-- Aim of the task --
According to the film review of Young Sherlock Holmes, who directed the movie?
*** Given text Section Begins ***
AKA Young Sherlock Holmes and the Pyramid of Fear
DIRECTED BY: Barry Levinson
FEATURING: Alan Cox, Nicholas Rowe, Sophie Ward
PLOT: Young Watson meets prodigy schoolboy Sherlock at a British boarding school; together with Holmes’ girlfriend, they solve a mysterious rash of bizarre murders plaguing London.
WHY IT WON’T MAKE THE LIST: Noteworthy for some dark and intense hallucinatory scenes, but basically it’s a rollicking Spielberg-produced action-adventure a la the Indiana Jones series.
*** Given text Section Ends ***
*** Exercise data Section Begins ***
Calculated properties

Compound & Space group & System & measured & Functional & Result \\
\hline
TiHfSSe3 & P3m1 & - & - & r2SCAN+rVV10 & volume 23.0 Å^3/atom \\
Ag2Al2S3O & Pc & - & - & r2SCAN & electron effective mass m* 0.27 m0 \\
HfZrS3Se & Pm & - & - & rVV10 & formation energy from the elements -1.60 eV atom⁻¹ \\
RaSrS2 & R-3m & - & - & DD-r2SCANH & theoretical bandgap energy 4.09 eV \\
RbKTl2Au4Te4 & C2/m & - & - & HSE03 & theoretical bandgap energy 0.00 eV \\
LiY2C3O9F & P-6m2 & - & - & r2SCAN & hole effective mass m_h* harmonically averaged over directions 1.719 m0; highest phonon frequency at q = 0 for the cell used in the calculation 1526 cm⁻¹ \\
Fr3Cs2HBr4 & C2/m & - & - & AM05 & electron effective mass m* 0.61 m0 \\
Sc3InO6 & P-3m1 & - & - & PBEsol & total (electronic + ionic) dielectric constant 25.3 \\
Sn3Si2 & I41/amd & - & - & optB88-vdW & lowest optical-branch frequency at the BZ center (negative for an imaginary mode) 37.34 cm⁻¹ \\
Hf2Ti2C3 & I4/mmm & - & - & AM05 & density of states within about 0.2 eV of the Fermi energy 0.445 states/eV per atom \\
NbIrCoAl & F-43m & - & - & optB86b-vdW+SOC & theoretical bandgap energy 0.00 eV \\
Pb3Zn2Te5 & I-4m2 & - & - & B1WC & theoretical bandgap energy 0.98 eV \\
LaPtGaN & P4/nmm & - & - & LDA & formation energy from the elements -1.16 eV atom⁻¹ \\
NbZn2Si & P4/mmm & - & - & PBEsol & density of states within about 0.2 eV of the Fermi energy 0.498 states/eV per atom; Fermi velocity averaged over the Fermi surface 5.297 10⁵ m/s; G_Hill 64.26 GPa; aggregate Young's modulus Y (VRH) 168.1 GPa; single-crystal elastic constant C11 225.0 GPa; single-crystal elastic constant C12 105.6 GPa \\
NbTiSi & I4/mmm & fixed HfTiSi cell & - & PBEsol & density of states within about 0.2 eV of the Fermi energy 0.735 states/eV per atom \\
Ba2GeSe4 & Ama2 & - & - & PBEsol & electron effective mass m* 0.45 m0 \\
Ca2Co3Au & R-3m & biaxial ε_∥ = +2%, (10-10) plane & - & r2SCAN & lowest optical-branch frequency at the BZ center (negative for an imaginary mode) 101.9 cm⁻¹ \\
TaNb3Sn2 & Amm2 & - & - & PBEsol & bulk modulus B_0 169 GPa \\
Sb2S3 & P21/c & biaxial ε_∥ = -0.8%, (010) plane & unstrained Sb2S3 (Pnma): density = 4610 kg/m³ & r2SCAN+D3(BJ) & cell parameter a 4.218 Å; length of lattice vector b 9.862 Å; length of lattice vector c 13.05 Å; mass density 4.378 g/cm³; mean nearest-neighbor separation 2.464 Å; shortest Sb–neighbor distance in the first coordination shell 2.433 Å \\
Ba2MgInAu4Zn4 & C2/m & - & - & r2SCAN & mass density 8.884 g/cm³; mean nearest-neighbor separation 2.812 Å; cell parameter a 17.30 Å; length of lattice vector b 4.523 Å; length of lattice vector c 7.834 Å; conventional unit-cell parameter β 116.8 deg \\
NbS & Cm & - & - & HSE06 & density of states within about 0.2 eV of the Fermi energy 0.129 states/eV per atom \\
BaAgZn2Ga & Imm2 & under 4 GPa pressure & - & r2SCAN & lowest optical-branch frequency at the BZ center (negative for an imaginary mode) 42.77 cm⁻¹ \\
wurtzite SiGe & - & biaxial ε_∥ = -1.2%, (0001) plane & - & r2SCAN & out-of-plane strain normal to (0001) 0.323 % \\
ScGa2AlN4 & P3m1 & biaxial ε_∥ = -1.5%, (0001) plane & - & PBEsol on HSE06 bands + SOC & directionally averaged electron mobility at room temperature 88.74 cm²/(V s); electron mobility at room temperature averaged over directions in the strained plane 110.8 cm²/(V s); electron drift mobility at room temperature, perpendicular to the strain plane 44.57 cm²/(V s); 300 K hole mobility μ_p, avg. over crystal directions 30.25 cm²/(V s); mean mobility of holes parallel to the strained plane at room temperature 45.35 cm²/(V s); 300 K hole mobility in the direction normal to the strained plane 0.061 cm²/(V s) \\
*** Exercise data Section Ends ***
*** Exercise data Section Begins ***
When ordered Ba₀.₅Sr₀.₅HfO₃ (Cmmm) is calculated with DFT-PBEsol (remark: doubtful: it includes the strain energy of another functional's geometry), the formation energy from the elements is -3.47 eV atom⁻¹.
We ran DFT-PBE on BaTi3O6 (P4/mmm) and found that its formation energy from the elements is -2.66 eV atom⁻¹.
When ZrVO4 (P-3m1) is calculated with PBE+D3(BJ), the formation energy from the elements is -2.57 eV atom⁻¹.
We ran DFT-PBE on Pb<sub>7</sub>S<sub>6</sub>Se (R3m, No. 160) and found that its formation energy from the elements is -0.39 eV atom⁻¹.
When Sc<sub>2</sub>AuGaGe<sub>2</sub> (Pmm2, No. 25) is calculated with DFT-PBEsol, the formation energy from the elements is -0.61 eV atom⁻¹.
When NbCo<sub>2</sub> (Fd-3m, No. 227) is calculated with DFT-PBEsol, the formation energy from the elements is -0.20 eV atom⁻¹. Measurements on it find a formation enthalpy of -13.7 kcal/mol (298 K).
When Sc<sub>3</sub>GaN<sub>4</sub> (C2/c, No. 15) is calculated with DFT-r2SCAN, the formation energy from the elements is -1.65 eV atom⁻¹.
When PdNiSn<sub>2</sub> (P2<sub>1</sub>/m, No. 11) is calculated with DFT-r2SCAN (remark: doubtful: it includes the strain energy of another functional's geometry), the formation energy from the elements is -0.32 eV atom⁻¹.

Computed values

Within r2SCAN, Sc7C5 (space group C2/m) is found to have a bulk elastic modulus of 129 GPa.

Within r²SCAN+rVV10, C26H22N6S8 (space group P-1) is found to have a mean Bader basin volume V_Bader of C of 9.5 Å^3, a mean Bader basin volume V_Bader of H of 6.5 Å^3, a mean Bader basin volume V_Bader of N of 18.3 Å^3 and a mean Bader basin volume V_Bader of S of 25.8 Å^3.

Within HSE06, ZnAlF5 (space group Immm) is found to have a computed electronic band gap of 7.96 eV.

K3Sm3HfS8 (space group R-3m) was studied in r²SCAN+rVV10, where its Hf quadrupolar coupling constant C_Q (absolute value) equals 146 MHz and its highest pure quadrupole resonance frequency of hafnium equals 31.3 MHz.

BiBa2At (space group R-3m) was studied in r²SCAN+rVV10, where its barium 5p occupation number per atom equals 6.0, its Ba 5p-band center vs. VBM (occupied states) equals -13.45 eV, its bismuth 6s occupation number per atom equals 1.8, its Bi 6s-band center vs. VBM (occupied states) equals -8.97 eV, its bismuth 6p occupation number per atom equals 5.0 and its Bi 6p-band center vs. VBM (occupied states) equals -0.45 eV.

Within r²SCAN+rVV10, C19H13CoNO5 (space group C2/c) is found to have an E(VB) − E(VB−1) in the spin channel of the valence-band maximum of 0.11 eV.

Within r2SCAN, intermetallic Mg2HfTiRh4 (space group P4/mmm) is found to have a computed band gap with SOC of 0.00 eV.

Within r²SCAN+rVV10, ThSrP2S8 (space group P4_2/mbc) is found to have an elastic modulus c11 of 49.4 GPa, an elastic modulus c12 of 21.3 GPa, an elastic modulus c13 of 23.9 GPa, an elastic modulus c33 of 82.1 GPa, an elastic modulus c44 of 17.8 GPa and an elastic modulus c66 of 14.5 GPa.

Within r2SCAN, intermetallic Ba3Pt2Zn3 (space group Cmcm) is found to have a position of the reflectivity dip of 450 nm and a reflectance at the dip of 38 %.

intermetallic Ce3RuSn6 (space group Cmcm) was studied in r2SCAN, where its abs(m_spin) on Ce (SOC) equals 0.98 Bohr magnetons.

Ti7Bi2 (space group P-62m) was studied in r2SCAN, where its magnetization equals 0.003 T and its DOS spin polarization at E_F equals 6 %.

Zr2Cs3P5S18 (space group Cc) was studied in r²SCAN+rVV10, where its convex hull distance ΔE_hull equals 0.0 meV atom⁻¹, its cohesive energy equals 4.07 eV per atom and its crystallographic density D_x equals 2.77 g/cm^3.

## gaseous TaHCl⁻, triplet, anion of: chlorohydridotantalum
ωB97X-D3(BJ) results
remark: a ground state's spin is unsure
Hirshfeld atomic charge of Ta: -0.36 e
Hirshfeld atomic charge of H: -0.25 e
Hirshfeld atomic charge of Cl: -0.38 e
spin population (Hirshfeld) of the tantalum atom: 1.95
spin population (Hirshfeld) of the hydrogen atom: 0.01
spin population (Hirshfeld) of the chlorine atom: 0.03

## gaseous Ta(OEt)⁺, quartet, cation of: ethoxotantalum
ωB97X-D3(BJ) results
*** Exercise data Section Ends ***
-- Task answer --
Barry Levinson